Task brief >> According to the commentary on the Productivity Commission below, who bemoaned a global return to overt industry policy?

Supplied text >>
== Segment start ==
Analysis and Commentary

The Productivity Commission’s new target – green industries ‘assistance’

Analysis and Commentary

By Peter Roberts

That old industrial relic the Productivity Commission has released its latest Trade and Assistance Review, 2021-22 (TAR), and you have to hand it to them, they are really on the ball.

Having spent past decades searching out the evil of tariffs and non tariff trade barriers, they have now woken up to the fact that the world is moving against globalism, and that government grants and concessional finance for green energy might just constitute industry assistance.

Well d’uh girlfriend, haven’t both these things been obvious for years already?

Releasing the TAC to the public, Deputy PC Chair Dr Alex Robson bemoaned a global return to overt industry policy, ‘as fears about supply chain disruptions continue’.

Dr Robson said: “The world’s largest economies are increasingly engaged in policies to favour selected domestic industries through subsidies, local content rules and trade barriers.

“In many cases this is simply a form of old-fashioned protectionism.”
== Segment end ==
Available data >>
== Segment start ==
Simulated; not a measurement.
{"formula": "BaNbS4", "space_group": "C2/c", "property": "electric field gradients and quadrupole couplings", "method": {"name": "r²SCAN+rVV10", "program": "dft", "known_error": "In our tests on 74 crystals, 83 quadrupole couplings of various elements lay typically 10% from the measured ones, and within 25% four times in five, though small ones can be far off."}, "notes": ["The gradients are for atoms at rest. Vzz is the tensor's principal value of largest size. A coupling is the size of eQVzz/h, for the isotope's tabulated quadrupole moment Q (Stone, IAEA, INDC(NDS)-0833, 2021). A site's number counts its element's sites in the structure's order."], "caution": "Some of these results are doubtful; see the notes after them.", "structure": {"cell": {"a": 7.408, "b": 13.67, "c": 6.002, "beta": 96.2}, "sites": [["Ba", "4e", 0, 0.1314, 0.25], ["Nb", "4e", 0, 0.5379, 0.25], ["S", "8f", 0.0916, 0.2911, 0.6314], ["S", "8f", 0.2297, 0.4502, 0.0897]], "relaxed_in": "r²SCAN+rVV10", "starting_structure": "a calculated one from the Alexandria database"}, "values": {"sites": {"Ba": {"Vzz_1e21_V_per_m2": 6.46, "asymmetry": 0.6, "isotope": "137Ba", "quadrupole_coupling_size_MHz": 36.9, "highest_NQR_line_MHz": 19.5}, "Nb": {"Vzz_1e21_V_per_m2": 13.0, "asymmetry": 0.56, "Vzz_axis": "along b", "isotope": "93Nb", "quadrupole_coupling_size_MHz": 101, "highest_NQR_line_MHz": 16.4}, "S1": {"Vzz_1e21_V_per_m2": 24.1, "asymmetry": 0.53, "isotope": "33S", "quadrupole_coupling_size_MHz": 40.4, "highest_NQR_line_MHz": 21.2}, "S2": {"Vzz_1e21_V_per_m2": -3.91, "asymmetry": 0.09, "isotope": "33S", "quadrupole_coupling_size_MHz": 6.55, "highest_NQR_line_MHz": 3.28}}}, "ground_state": {"method": "r²SCAN+rVV10", "program": "dft", "energy_above_hull_meV_per_atom": 129, "magnetic_order": "none"}, "notes_on_the_results": {"notes": ["By Löwdin's projections, Nb's d orbitals hold 3.95 electrons, and dxy + dx²−y² − (dxz + dyz)/2 − dz² is +0.41, with z along the axis of Vzz. These counts move charge from anions to cations, so they compare only between sites with like neighbours, and to about 0.03 electron. A positive imbalance makes Vzz more positive, but uneven p orbitals, which aren't counted, often outweigh it.", "At Ba, S1 and S2, a coarser mesh of k-points may change the gradient by up to a quarter, or by 0.04 × 10²¹ V/m² where it is small."]}, "run_times": {"this_property": ["r²SCAN+rVV10 single point with electric field gradients, 2 runs (12 atoms): 13 s (324 k-points) and 15 s (675 k-points) on 16 vCPUs (AMD EPYC).", "r²SCAN+rVV10 single point (12 atoms, 324 k-points): 21 s on 16 vCPUs (AMD EPYC).", "Together these used 13 vCPU-minutes."]}}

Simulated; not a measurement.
{"formula": "MoB", "space_group": "I4_1/amd", "property": "electric field gradients and quadrupole couplings", "method": {"name": "r²SCAN", "program": "dft", "known_error": "In our tests on 74 crystals, 83 quadrupole couplings of various elements lay typically 10% from the measured ones, and within 25% four times in five, though small ones can be far off."}, "notes": ["The gradients are for atoms at rest. Vzz is the tensor's principal value of largest size. A coupling is the size of eQVzz/h, for the isotope's tabulated quadrupole moment Q (Stone, IAEA, INDC(NDS)-0833, 2021)."], "caution": "Some of these results are doubtful; see the notes after them.", "values": {"sites": {"Mo": {"Vzz_1e21_V_per_m2": 0.9, "asymmetry": 0.81, "isotope": "95Mo", "quadrupole_coupling_size_MHz": 0.478, "highest_NQR_line_MHz": 0.13}, "B": {"Vzz_1e21_V_per_m2": -0.27, "asymmetry": 0.16, "Vzz_axis": "at right angles to c", "isotope": "11B", "quadrupole_coupling_size_MHz": 0.267, "highest_NQR_line_MHz": 0.134}}}, "structure": {"origin_choice": 2, "cell": {"a": 3.115, "c": 16.962}, "sites": [["Mo", "8e", 0, 0.25, 0.0718], ["B", "8e", 0, 0.25, 0.2196]], "relaxed_in": "r²SCAN", "starting_structure": "a measured one from the Crystallography Open Database"}, "ground_state": {"method": "r²SCAN", "program": "dft", "energy_above_hull_meV_per_atom": 0, "magnetic_order": "none"}, "notes_on_the_results": {"notes": ["By Löwdin's projections, B's p orbital along the axis of Vzz holds 0.90 electrons, and the two across it 0.85 each on average. These counts move charge from anions to cations, so they compare only between sites with like neighbours, and to about 0.03 electron. So small an imbalance says little about the gradient.", "At Mo, a coarser mesh of k-points may change the gradient by up to a quarter, or by 0.04 × 10²¹ V/m² where it is small.", "Where the asymmetry is near 1, Vzz's sign and axis say little."]}, "run_times": {"this_property": ["r²SCAN single point with electric field gradients (8 atoms, 5,400 k-points): 8 s on 16 vCPUs (Intel Xeon).", "r²SCAN single point with electric field gradients (8 atoms, 2,304 k-points): 14 s on 4 vCPUs (Intel Xeon).", "r²SCAN single point (8 atoms, 1,024 k-points): 11 s on 4 vCPUs (AMD EPYC).", "Together these used 3.8 vCPU-minutes."]}}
== Segment end ==
Result of this task >> Deputy PC Chair Dr Alex Robson